## Work required
Which animals does the trail journey text below mention by name as part of the team on the Rocky Mountain route? List every name.

## Extract to read
Crossing the border, the route across the United States was taken following the Continental Divide Trail, the CDC, which runs from the Mexican to the Canadian border. This trail is the dividing line of the tributaries of the Pacific Ocean in the west and the Atlantic Ocean in the east.

“In June 2007, the journey on the 5000 km long hiking trail along the Rocky Mountains began. In summer 2009, we reached the Canadian border. Why it took so long? Because intervening unique, beautiful landscapes are waiting to be discovered. The journey is the destination, the slowness is the beauty of traveling.

The CDT led us through the high plains of New Mexico, and the Land of Enchantment (Tierra de Encanto), passing the Rocky Mountain National Park in Colorado, through the lonely plains of Wyoming to the natural wonders of Yellowstone National Park and up into the rugged mountains of Montana.

Our four Mustangs we adopted from the Bureau of Land Management (BLM) . These wild horses were trained as part of a social project, the Colorado Wild Horse Inmate Program . In the course of this project the inmates get vocational training in the taming of horses and can be easily integrated back into society after their release.

Since 1971, wild mustangs in the United States are legally protected (Wild and Free-Roaming Horses and Burros Act of 1971) and its stock is controlled by the BLM… Each year a portion of the wild horses captured by the BLM and given up for adoption.”

During this part of the trip, a new team member joined and another departed. Barbara Kohmanns discontinued and Sonja Endlweber embarked on the route with Guenter. The team that crossed the Rocky Mountain route was made up of Guenter, Sonja and animals: the dog Leni and four Mustangs Rusty, Dino, Lightfoot and Azabache.

## Collected data
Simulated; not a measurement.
{"formula": "NaSbP2S6", "space_group": "P2_1", "property": "band gap", "method": {"name": "HSE06, without phonons or spin–orbit coupling, but for the values that name the coupling", "program": "dft", "known_error": "In our tests on 150 semiconductors to which it gave 1 to 4 eV, HSE06 missed the measured gap by 0.3 eV on average, and was up to about 1 eV too narrow in ionic ones."}, "notes": ["HSE06's band edges were sought on its k-mesh, at points where the ground state's bands lie at or near their edges, and where its own levels pointed to a narrower gap. So a place that symmetry doesn't fix is usually taken from those bands, and is only rough.", "The change that spin–orbit coupling makes to the gap is from HSE06 made self-consistent with it.", "In our tests on 16 gaps under 4 eV, HSE06 with the coupling was 0.2 eV narrower than measured on average, and it can be 1 eV narrower in an ionic crystal.", "Coordinates of k are in the reciprocal axes of the conventional cell."], "caution": "The crystal's structure or ground state is in some doubt; see the notes after the results.", "structure": {"cell": {"a": 6.549, "b": 7.71, "c": 9.41, "beta": 92.62}, "sites": [["Na", "2a", 0.1883, 0, 0.0081], ["Sb", "2a", 0.3212, 0.7017, 0.4801], ["P", "2a", 0.1911, 0.2905, 0.3151], ["P", "2a", 0.3149, 0.5007, 0.1788], ["S", "2a", 0.0685, 0.7016, 0.7748], ["S", "2a", 0.1027, 0.6887, 0.1935], ["S", "2a", 0.159, 0.4057, 0.5131], ["S", "2a", 0.3765, 0.3974, -0.0047], ["S", "2a", 0.4083, 0.0976, 0.3245], ["S", "2a", 0.4341, 0.0771, 0.6943]], "relaxed_in": "r²SCAN", "starting_structure": "a calculated one from the Materials Project"}, "values": {"band_gap_eV": 3.04, "gap_type": "indirect", "valence_top_at": "zone-boundary point k = (0.5, 0, 0)", "conduction_bottom_at": "near k = (0.11, 0, 0.11)", "least_direct_gap_eV": 3.1, "least_direct_gap_at": "near k = (0.43, 0, 0)", "band_gap_with_spin_orbit_eV": 2.91, "least_direct_gap_with_spin_orbit_eV": 3.0}, "ground_state": {"method": "r²SCAN", "program": "dft", "energy_above_hull_meV_per_atom": 5, "band_gap_eV": 2.46, "band_gap_with_spin_orbit_eV": 2.34, "magnetic_order": "none"}, "notes_on_the_results": {"notes": ["The remaining notes are on the crystal's structure and ground state.", "The crystal lies 5 meV per atom above another structure of this formula, one from the Materials Project in space group P2_1/c."]}, "run_times": {"this_property": ["HSE06 single point with band energies, 2 runs (20 atoms): 45 s (24 k-points, bands at 6 k-points) and 47 s (12 k-points, bands at 5 k-points) on 16 vCPUs (AMD EPYC).", "HSE06+SOC single point with band energies (20 atoms, 12 k-points, bands at 5 k-points): 3.0 min on 32 vCPUs (AMD EPYC).", "Together these used 2.0 vCPU-hours."]}}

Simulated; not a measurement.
{"formula": "Sr2Au7Sb", "space_group": "P-4m2", "property": "band gap", "method": {"name": "HSE06, without phonons or spin–orbit coupling, but for the values that name the coupling", "program": "dft", "known_error": "In our tests HSE06 closed several narrow gaps, of up to 0.3 eV, and an optical one of 0.75 eV. A zero can also be false where the real crystal has a lower symmetry."}, "values": {"band_gap_eV": 0.0, "band_gap_with_spin_orbit_eV": 0.0}, "structure": {"cell": {"a": 4.289, "c": 12.65}, "sites": [["Sr", "2g", 0, 0.5, 0.2395], ["Au", "1a", 0, 0, 0], ["Au", "1b", 0.5, 0.5, 0], ["Au", "1c", 0.5, 0.5, 0.5], ["Au", "2g", 0, 0.5, 0.6495], ["Au", "2g", 0, 0.5, 0.8584], ["Sb", "1d", 0, 0, 0.5]], "relaxed_in": "r²SCAN", "starting_structure": "a calculated one from the Alexandria database"}, "ground_state": {"method": "r²SCAN", "program": "dft", "energy_above_hull_meV_per_atom": 88, "band_gap_eV": 0.0, "band_gap_with_spin_orbit_eV": 0.0, "magnetic_order": "none"}, "notes_on_the_results": {"notes": ["When HSE06 is made self-consistent with spin–orbit coupling, there is still no gap."]}, "run_times": {"this_property": ["HSE06 single point with band energies (10 atoms, 147 k-points, bands at 7 k-points): 1.9 min on 16 vCPUs (Intel Xeon).", "r²SCAN+SOC single point with band energies (10 atoms, 128 k-points, with a search for the band edges over many further k-points): 50 s on 16 vCPUs (Intel Xeon).", "HSE06+SOC single point with band energies (10 atoms, 147 k-points, bands at 5 k-points): 15 min on 32 vCPUs (Intel Xeon).", "Together these used 8.6 vCPU-hours."]}}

## Exercise solution
Leni, Rusty, Dino, Lightfoot and Azabache